Task to carry out
The output must reproduce each line of the data word for word.

Raw data

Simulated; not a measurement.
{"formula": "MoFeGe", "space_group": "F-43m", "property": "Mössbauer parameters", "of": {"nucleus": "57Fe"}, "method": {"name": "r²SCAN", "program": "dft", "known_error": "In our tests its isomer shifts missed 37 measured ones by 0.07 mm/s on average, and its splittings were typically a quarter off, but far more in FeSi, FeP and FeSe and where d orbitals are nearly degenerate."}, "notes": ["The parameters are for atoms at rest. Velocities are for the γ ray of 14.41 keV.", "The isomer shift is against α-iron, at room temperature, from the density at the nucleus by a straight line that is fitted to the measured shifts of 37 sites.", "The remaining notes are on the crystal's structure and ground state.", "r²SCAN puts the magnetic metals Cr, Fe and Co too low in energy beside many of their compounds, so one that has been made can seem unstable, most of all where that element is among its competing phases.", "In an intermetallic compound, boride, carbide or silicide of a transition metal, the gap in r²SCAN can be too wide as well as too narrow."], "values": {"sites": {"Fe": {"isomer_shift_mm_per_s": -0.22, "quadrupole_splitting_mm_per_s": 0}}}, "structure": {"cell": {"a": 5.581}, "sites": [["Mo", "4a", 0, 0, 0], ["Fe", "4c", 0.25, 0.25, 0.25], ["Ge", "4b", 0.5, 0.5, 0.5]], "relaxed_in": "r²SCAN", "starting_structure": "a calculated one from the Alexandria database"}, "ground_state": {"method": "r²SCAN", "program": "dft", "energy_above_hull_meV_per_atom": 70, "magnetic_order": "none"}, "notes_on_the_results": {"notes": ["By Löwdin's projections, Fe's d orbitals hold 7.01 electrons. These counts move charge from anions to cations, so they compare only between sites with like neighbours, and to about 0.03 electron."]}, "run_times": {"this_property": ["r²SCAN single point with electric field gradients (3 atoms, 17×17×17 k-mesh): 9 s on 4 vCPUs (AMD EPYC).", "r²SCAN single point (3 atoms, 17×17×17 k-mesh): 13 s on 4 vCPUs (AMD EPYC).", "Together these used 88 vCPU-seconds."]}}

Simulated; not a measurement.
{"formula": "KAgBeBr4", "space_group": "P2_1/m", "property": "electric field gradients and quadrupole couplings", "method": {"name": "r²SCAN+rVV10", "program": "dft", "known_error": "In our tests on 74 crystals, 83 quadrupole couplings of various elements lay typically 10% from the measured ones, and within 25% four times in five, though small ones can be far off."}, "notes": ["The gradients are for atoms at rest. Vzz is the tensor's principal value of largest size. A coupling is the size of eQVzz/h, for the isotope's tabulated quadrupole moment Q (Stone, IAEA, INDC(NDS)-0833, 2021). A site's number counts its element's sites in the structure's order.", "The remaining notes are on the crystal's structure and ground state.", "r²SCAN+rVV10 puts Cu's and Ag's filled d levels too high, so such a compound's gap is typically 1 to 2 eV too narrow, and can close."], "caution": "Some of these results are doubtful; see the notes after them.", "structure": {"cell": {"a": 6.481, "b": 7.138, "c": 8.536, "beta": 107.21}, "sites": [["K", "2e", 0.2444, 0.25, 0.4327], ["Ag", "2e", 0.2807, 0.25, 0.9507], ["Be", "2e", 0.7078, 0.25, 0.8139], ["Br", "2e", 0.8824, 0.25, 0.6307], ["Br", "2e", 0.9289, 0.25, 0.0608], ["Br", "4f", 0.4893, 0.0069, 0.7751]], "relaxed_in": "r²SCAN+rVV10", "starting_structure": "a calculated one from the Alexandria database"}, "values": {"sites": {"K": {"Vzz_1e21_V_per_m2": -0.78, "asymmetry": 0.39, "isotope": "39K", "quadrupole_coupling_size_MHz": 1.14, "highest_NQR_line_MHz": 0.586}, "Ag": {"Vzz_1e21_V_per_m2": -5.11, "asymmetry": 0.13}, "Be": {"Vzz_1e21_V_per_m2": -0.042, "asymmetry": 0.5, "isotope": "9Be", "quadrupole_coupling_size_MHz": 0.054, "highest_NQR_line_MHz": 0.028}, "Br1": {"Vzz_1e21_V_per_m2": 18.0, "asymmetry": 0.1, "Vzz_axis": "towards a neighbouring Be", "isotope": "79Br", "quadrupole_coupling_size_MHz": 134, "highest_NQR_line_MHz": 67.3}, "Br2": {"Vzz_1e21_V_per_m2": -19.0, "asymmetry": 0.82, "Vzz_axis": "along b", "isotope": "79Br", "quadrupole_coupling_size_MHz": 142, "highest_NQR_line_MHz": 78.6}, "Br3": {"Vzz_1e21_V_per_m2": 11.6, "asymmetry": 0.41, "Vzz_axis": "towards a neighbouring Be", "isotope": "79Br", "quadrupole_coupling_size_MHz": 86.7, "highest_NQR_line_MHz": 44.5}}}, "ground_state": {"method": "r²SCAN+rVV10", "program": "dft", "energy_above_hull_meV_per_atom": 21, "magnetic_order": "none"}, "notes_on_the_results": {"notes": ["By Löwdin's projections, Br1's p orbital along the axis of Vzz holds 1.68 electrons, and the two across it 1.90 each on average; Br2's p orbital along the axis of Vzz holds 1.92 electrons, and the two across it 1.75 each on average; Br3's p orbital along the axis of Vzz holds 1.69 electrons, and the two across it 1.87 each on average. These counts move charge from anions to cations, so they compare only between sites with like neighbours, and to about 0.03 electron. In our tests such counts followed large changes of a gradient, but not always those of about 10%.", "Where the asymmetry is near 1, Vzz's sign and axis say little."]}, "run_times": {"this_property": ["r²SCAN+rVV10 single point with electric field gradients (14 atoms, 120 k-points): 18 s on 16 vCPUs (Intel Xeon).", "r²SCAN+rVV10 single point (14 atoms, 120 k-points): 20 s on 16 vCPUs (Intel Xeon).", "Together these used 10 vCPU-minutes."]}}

Exercise solution
Simulated; not a measurement.
{"formula": "MoFeGe", "space_group": "F-43m", "property": "Mössbauer parameters", "of": {"nucleus": "57Fe"}, "method": {"name": "r²SCAN", "program": "dft", "known_error": "In our tests its isomer shifts missed 37 measured ones by 0.07 mm/s on average, and its splittings were typically a quarter off, but far more in FeSi, FeP and FeSe and where d orbitals are nearly degenerate."}, "notes": ["The parameters are for atoms at rest. Velocities are for the γ ray of 14.41 keV.", "The isomer shift is against α-iron, at room temperature, from the density at the nucleus by a straight line that is fitted to the measured shifts of 37 sites.", "The remaining notes are on the crystal's structure and ground state.", "r²SCAN puts the magnetic metals Cr, Fe and Co too low in energy beside many of their compounds, so one that has been made can seem unstable, most of all where that element is among its competing phases.", "In an intermetallic compound, boride, carbide or silicide of a transition metal, the gap in r²SCAN can be too wide as well as too narrow."], "values": {"sites": {"Fe": {"isomer_shift_mm_per_s": -0.22, "quadrupole_splitting_mm_per_s": 0}}}, "structure": {"cell": {"a": 5.581}, "sites": [["Mo", "4a", 0, 0, 0], ["Fe", "4c", 0.25, 0.25, 0.25], ["Ge", "4b", 0.5, 0.5, 0.5]], "relaxed_in": "r²SCAN", "starting_structure": "a calculated one from the Alexandria database"}, "ground_state": {"method": "r²SCAN", "program": "dft", "energy_above_hull_meV_per_atom": 70, "magnetic_order": "none"}, "notes_on_the_results": {"notes": ["By Löwdin's projections, Fe's d orbitals hold 7.01 electrons. These counts move charge from anions to cations, so they compare only between sites with like neighbours, and to about 0.03 electron."]}, "run_times": {"this_property": ["r²SCAN single point with electric field gradients (3 atoms, 17×17×17 k-mesh): 9 s on 4 vCPUs (AMD EPYC).", "r²SCAN single point (3 atoms, 17×17×17 k-mesh): 13 s on 4 vCPUs (AMD EPYC).", "Together these used 88 vCPU-seconds."]}}

Simulated; not a measurement.
{"formula": "KAgBeBr4", "space_group": "P2_1/m", "property": "electric field gradients and quadrupole couplings", "method": {"name": "r²SCAN+rVV10", "program": "dft", "known_error": "In our tests on 74 crystals, 83 quadrupole couplings of various elements lay typically 10% from the measured ones, and within 25% four times in five, though small ones can be far off."}, "notes": ["The gradients are for atoms at rest. Vzz is the tensor's principal value of largest size. A coupling is the size of eQVzz/h, for the isotope's tabulated quadrupole moment Q (Stone, IAEA, INDC(NDS)-0833, 2021). A site's number counts its element's sites in the structure's order.", "The remaining notes are on the crystal's structure and ground state.", "r²SCAN+rVV10 puts Cu's and Ag's filled d levels too high, so such a compound's gap is typically 1 to 2 eV too narrow, and can close."], "caution": "Some of these results are doubtful; see the notes after them.", "structure": {"cell": {"a": 6.481, "b": 7.138, "c": 8.536, "beta": 107.21}, "sites": [["K", "2e", 0.2444, 0.25, 0.4327], ["Ag", "2e", 0.2807, 0.25, 0.9507], ["Be", "2e", 0.7078, 0.25, 0.8139], ["Br", "2e", 0.8824, 0.25, 0.6307], ["Br", "2e", 0.9289, 0.25, 0.0608], ["Br", "4f", 0.4893, 0.0069, 0.7751]], "relaxed_in": "r²SCAN+rVV10", "starting_structure": "a calculated one from the Alexandria database"}, "values": {"sites": {"K": {"Vzz_1e21_V_per_m2": -0.78, "asymmetry": 0.39, "isotope": "39K", "quadrupole_coupling_size_MHz": 1.14, "highest_NQR_line_MHz": 0.586}, "Ag": {"Vzz_1e21_V_per_m2": -5.11, "asymmetry": 0.13}, "Be": {"Vzz_1e21_V_per_m2": -0.042, "asymmetry": 0.5, "isotope": "9Be", "quadrupole_coupling_size_MHz": 0.054, "highest_NQR_line_MHz": 0.028}, "Br1": {"Vzz_1e21_V_per_m2": 18.0, "asymmetry": 0.1, "Vzz_axis": "towards a neighbouring Be", "isotope": "79Br", "quadrupole_coupling_size_MHz": 134, "highest_NQR_line_MHz": 67.3}, "Br2": {"Vzz_1e21_V_per_m2": -19.0, "asymmetry": 0.82, "Vzz_axis": "along b", "isotope": "79Br", "quadrupole_coupling_size_MHz": 142, "highest_NQR_line_MHz": 78.6}, "Br3": {"Vzz_1e21_V_per_m2": 11.6, "asymmetry": 0.41, "Vzz_axis": "towards a neighbouring Be", "isotope": "79Br", "quadrupole_coupling_size_MHz": 86.7, "highest_NQR_line_MHz": 44.5}}}, "ground_state": {"method": "r²SCAN+rVV10", "program": "dft", "energy_above_hull_meV_per_atom": 21, "magnetic_order": "none"}, "notes_on_the_results": {"notes": ["By Löwdin's projections, Br1's p orbital along the axis of Vzz holds 1.68 electrons, and the two across it 1.90 each on average; Br2's p orbital along the axis of Vzz holds 1.92 electrons, and the two across it 1.75 each on average; Br3's p orbital along the axis of Vzz holds 1.69 electrons, and the two across it 1.87 each on average. These counts move charge from anions to cations, so they compare only between sites with like neighbours, and to about 0.03 electron. In our tests such counts followed large changes of a gradient, but not always those of about 10%.", "Where the asymmetry is near 1, Vzz's sign and axis say little."]}, "run_times": {"this_property": ["r²SCAN+rVV10 single point with electric field gradients (14 atoms, 120 k-points): 18 s on 16 vCPUs (Intel Xeon).", "r²SCAN+rVV10 single point (14 atoms, 120 k-points): 20 s on 16 vCPUs (Intel Xeon).", "Together these used 10 vCPU-minutes."]}}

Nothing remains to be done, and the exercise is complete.